▶ [WHAT YOU HAVE TO DO] Begin with the first line of the listing and quote every line through the one containing "Highest phonon at Γ (cm⁻¹) | 380"; give only those lines.

▶ [RECORDS TO USE]
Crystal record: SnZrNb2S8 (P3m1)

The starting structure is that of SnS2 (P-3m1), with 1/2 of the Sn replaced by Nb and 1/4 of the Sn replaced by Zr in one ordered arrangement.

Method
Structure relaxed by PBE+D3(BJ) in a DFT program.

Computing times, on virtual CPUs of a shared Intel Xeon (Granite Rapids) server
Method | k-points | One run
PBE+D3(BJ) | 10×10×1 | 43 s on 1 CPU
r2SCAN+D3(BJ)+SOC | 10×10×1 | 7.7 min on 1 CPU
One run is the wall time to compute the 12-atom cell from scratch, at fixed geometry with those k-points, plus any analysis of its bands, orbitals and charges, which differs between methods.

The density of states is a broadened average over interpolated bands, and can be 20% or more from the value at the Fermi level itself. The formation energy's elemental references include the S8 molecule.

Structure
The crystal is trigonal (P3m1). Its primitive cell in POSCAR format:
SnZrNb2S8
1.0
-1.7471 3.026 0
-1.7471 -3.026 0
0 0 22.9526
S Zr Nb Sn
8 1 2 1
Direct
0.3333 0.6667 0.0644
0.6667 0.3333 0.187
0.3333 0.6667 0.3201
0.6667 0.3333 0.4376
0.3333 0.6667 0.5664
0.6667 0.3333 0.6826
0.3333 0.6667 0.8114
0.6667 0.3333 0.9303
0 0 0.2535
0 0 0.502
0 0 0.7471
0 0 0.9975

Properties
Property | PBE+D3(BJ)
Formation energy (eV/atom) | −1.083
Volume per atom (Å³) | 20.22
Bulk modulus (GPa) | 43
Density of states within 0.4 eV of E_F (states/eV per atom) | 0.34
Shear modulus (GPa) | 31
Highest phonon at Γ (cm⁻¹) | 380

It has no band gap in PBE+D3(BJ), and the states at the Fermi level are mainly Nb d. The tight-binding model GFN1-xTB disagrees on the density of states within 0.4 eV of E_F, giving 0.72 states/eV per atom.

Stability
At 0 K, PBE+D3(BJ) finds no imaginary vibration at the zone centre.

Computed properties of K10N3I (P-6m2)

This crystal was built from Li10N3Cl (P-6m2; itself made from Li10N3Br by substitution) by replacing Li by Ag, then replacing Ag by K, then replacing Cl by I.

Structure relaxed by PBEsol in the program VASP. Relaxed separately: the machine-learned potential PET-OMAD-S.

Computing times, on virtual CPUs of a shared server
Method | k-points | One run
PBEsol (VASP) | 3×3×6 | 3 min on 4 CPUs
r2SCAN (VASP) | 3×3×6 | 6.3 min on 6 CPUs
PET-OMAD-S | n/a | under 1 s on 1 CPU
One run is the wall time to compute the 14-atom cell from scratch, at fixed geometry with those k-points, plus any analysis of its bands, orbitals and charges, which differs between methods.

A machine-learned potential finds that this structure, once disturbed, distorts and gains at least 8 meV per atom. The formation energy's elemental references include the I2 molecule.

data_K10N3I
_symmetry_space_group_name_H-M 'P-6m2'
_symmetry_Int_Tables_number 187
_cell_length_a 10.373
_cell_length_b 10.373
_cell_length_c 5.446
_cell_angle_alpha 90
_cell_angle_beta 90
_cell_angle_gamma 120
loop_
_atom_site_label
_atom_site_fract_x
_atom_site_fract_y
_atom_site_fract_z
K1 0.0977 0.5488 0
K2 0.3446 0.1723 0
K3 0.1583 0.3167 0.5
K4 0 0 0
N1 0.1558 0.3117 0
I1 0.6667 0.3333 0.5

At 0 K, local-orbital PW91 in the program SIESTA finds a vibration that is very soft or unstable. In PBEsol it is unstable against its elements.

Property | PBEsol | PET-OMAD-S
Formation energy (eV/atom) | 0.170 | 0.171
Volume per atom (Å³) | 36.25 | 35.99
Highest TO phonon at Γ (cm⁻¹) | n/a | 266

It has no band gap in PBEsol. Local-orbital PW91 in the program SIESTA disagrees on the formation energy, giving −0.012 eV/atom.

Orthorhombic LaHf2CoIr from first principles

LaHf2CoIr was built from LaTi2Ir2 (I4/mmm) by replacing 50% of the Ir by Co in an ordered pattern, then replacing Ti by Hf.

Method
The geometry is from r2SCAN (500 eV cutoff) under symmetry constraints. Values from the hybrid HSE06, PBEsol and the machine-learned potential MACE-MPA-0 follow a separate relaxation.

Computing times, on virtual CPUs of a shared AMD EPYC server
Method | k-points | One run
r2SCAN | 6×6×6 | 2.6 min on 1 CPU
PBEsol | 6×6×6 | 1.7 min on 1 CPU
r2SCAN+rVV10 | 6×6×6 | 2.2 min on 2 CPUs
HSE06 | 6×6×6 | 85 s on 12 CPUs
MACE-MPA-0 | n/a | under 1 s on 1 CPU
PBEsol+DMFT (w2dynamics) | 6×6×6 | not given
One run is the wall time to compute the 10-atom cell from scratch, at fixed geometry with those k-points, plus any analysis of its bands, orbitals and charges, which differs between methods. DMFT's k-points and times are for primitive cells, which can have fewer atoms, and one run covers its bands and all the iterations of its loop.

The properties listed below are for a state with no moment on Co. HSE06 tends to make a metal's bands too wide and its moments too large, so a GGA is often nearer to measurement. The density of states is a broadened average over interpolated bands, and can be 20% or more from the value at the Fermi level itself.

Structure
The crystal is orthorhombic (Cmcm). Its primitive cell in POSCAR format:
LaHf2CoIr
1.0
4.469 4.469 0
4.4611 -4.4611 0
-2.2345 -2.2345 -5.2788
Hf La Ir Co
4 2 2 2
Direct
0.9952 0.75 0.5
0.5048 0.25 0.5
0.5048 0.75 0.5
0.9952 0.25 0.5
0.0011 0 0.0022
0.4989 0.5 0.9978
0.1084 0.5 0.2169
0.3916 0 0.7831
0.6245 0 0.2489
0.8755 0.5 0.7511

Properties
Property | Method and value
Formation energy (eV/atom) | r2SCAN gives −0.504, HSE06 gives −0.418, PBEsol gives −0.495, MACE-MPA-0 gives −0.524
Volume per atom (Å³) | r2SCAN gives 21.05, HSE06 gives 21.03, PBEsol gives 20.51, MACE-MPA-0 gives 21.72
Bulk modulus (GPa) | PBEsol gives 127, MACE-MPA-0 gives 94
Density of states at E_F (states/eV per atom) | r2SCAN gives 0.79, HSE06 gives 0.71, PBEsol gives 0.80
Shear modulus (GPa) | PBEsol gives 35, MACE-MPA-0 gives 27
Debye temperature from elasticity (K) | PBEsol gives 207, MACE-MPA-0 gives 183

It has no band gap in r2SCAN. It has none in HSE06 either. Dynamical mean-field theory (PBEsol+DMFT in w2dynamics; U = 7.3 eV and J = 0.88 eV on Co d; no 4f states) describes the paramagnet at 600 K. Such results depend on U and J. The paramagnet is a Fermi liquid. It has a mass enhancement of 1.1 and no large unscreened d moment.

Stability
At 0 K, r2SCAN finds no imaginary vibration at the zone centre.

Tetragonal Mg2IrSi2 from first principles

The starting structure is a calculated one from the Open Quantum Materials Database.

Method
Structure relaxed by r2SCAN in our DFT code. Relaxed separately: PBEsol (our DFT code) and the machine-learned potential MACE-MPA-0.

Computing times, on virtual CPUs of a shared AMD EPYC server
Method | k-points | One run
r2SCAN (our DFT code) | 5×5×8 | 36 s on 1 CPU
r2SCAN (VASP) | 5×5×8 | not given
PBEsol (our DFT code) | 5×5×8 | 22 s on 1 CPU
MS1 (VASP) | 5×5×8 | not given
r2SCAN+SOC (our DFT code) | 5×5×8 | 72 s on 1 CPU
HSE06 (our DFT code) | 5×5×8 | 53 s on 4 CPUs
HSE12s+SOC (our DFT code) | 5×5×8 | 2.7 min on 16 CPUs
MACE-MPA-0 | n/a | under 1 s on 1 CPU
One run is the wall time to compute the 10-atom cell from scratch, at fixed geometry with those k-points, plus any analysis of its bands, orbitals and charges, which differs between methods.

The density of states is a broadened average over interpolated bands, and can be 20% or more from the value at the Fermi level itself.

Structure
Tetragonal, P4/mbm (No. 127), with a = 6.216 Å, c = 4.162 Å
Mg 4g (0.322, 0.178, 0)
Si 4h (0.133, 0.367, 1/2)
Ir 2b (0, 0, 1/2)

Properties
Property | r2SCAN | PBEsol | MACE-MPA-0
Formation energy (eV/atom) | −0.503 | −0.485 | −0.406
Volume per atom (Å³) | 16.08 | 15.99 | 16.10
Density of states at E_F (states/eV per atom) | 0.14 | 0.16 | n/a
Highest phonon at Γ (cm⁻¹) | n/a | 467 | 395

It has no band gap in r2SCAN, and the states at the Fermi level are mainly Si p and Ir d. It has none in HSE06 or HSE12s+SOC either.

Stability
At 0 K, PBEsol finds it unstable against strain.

▶ [TASK ANSWER]
Crystal record: SnZrNb2S8 (P3m1)

The starting structure is that of SnS2 (P-3m1), with 1/2 of the Sn replaced by Nb and 1/4 of the Sn replaced by Zr in one ordered arrangement.

Method
Structure relaxed by PBE+D3(BJ) in a DFT program.

Computing times, on virtual CPUs of a shared Intel Xeon (Granite Rapids) server
Method | k-points | One run
PBE+D3(BJ) | 10×10×1 | 43 s on 1 CPU
r2SCAN+D3(BJ)+SOC | 10×10×1 | 7.7 min on 1 CPU
One run is the wall time to compute the 12-atom cell from scratch, at fixed geometry with those k-points, plus any analysis of its bands, orbitals and charges, which differs between methods.

The density of states is a broadened average over interpolated bands, and can be 20% or more from the value at the Fermi level itself. The formation energy's elemental references include the S8 molecule.

Structure
The crystal is trigonal (P3m1). Its primitive cell in POSCAR format:
SnZrNb2S8
1.0
-1.7471 3.026 0
-1.7471 -3.026 0
0 0 22.9526
S Zr Nb Sn
8 1 2 1
Direct
0.3333 0.6667 0.0644
0.6667 0.3333 0.187
0.3333 0.6667 0.3201
0.6667 0.3333 0.4376
0.3333 0.6667 0.5664
0.6667 0.3333 0.6826
0.3333 0.6667 0.8114
0.6667 0.3333 0.9303
0 0 0.2535
0 0 0.502
0 0 0.7471
0 0 0.9975

Properties
Property | PBE+D3(BJ)
Formation energy (eV/atom) | −1.083
Volume per atom (Å³) | 20.22
Bulk modulus (GPa) | 43
Density of states within 0.4 eV of E_F (states/eV per atom) | 0.34
Shear modulus (GPa) | 31
Highest phonon at Γ (cm⁻¹) | 380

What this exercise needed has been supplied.